Table 7: Percentage of First-Time 9th Grade Students (2009)

Remaining in the Same School through 2011 by 9th Grade TAKS Mathematics Performance

Data Source: Student-level TAKS data from 2008 and 2009;Analysis: Ed Fuller

In addition, it is important to note the school retention rates within IDEA schools. Clearly, higher performing students are much more likely to remain at the same school than lower performing students. This systematically improves the overall TAKS scores of IDEA Charter schools without any additional achievement gains by the remaining students.

Further, I also employed logistic regression analysis for students scoring in the 40% to 60% percentile range or lower (in other words, average performing or below-average performing students).  After controlling for student and school factors such as economically disadvantaged status and prior test scores, students scoring below average in IDEA schools (n = 48) were 85% less likely to remain at the same school than their peers in public schools in the IDEA Charter market. To reiterate—9th grade students in IDEA Charter schools scoring average or below-average were 85% less likely to remain at the same school than their peers in public schools in the same neighborhoods.

Thus, IDEA Charter schools push out/lose a greater percentage of lower performing students. In doing so, they accomplish two outcomes. First, they increase the overall TAKS scores since they lose a greater percentage of lower- than higher-performing students. Second, they enhance the overall positive peer effect the student composition exerts on other students. In fact, it may be this very pressure that leads to lower-performing students leaving the school.

 

Final Conclusions

            Austin ISD should be incredibly wary of entering into a contract with IDEA Charter schools to manage campuses and instruct students in East Austin. As this short study has shown, serious questions need to be asked about the veracity of the claims of IDEA executives and the ability of IDEA schools to educate lower-performing students. Indeed, this study shows that, at least for one cohort of middle school students and one cohort of high school students, IDEA schools do not enroll “underserved” students, do not even remotely approach graduating 100% of the 9th grade cohort, and push out/lose substantial percentages of lower performing students. In fact, IDEA appears to have less ability to engage lower-performing, underserved students than the public schools within the same IDEA Charter market within which IDEA draws its students.

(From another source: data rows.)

Simulation summary

Crystal  Space group  Method  Result
Gd$_2$VO$_4$(AsO$_4$)  I-4m2  r²SCAN  density 5.76 g/cm³; energy above competing phases -1 meV/atom; cohesive energy 6.10 eV/atom
BaTiS$_3$ (barium titanium sulfide)  P6$_3$/mmc  r2SCAN+rVV10  density 4.13 g/cm³; energy above competing phases 18 meV/atom; cohesive energy 5.24 eV/atom
Ca2CoAlO5  Ima2  r2SCAN+U  density 3.90 g/cm³; energy above competing phases 41 meV/atom
K2AgSbI6  P-3  r2SCAN+rVV10  density 4.35 g/cm³; energy above competing phases 37 meV/atom; cohesive energy 2.50 eV/atom
Na$_7$LiTe  P4/nmm  GGA-PBE  density 1.60 g/cm³; energy above competing phases 25 meV/atom; cohesive energy 1.60 eV/atom; states at Fermi level 0.35 per eV per atom
Li4Ni5O10  C2/m  r2SCAN+U  density 4.78 g/cm³; energy above competing phases 40 meV/atom
Sc$_3$AlO$_6$  Cmc2$_1$  GGA-PBE  density 3.85 g/cm³; energy above competing phases 74 meV/atom; cohesive energy 6.78 eV/atom
AlSiCN  P3m1  r²SCAN  density 3.24 g/cm³; energy above competing phases 38 meV/atom; cohesive energy 6.09 eV/atom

DFT results

At the HISS level, a (010) film of BiSb3Te6 (about 8 Å thick (on the ordered crystal's own axes)) shows a conduction band minimum below the vacuum level of 4.20 eV.
According to rVV10, Hf$_2$ZrV$_2$Se$_{10}$ (C2/m, no. 12) has an incompressibility of 37 GPa.
At the r2SCAN level, a Te atom occupying an I lattice site (Te$_{I}$) in SrCaNI (P6$_3$mc, no. 186) (substituted fraction x = 1/8) (remark: doubtful: the moment doesn't fit the electron count, so bands are partly filled on this k-mesh) shows a net spin magnetic moment per cell of 0.776 μB and a largest local magnetic moment (spin contribution) of 0.290 μB.
At the PET-OMAD-S (machine-learned potential) level, ordered Na$_{0.75}$Li$_{0.25}$BC (P$\bar{6}$m2, no. 187) shows a mean atomic volume of 9.1 Å³/atom.
According to r2SCAN, a S atom occupying a N lattice site (S$_{N}$) (next to 1 Hf and 5 Zr) in ordered Hf$_{0.5}$Zr$_{1.5}$N (Amm2, no. 38) (substituted fraction x = 1/8) (remark: doubtful) has a ΔE$_{sub}$ of 1.27 eV.
According to PBEsol, ScTlGeBr6 (P312, trigonal) (remark: without LO-TO splitting) has a maximum zone-center phonon frequency (no LO-TO splitting) of 242 cm^-1.
According to MACE-MPA-0 (machine-learned potential), a H atom occupying a N lattice site (H$_{N}$) in NaCl-type MnN (substituted fraction x = 1/16) (remark: not the ground state) has a ΔE$_{sub}$ of 0.07 eV.
At the HSE12s level, Nb$_7$Ru (100) (I4/mmm, no. 139) (9.1-Å-thick slab) shows a work function φ of 4.52 eV.
At the r2SCAN level, PbFCl-type EuOCl (P4/nmm, no. 129) shows an electronic density of states near the Fermi level (within about 0.4 eV) of 0.588 states/eV per atom, a spin polarisation of the electronic states near the Fermi level of 99.86 % and a largest local magnetic moment (spin contribution) of 5.912 μB.
At the HSEsol level, monoclinic wolframite-type CuWO$_4$ (010) (P2/c, no. 13) (5.5-Å-thick slab) (remark: not the ground state) shows a largest local magnetic moment (spin contribution) of 0.777 μB.
At the BEEF-vdW level, the neutral Cu self-interstitial (Cu$_{i}$) in CuMn$_2$Ge$_2$ (Pmma, no. 51) (30-atom supercell, referenced to the pure elements) (remark: doubtful: it includes the strain energy of another functional's geometry) shows a formation energy E$_f$ of 0.43 eV.
According to r2SCAN, the (11-20) surface of BaLaNi2As2 (P-3m1) (8.2 Å film) has an electronic density of states near the Fermi level (within about 0.2 eV) of 0.942 states/eV per atom.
Computed values

[r²SCAN+D3(BJ)] gallium monotelluride (GaTe) (R3m), freestanding sheet, 3 layers (remark: doubtful): electron affinity (EA) = 3.94 eV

Of course, having IDEA Charters into the Austin market may also damage Austin ISD schools. If the trends in the current IDEA Charter market hold true in Austin, IDEA Charter Schools will cream/skim the higher-performing students from East Austin schools and send back the lower performing students to Austin ISD schools as the students progress through high school. This could result in a systematic sorting of students in which IDEA (and other) charter schools enroll more motivated, better supported, and higher-performing students and leave the less motivated, less supported, and lower performing schools segregated in the East Austin public schools. This will only make recruiting and retaining effective teachers and school leaders even more difficult than it already is in East Austin.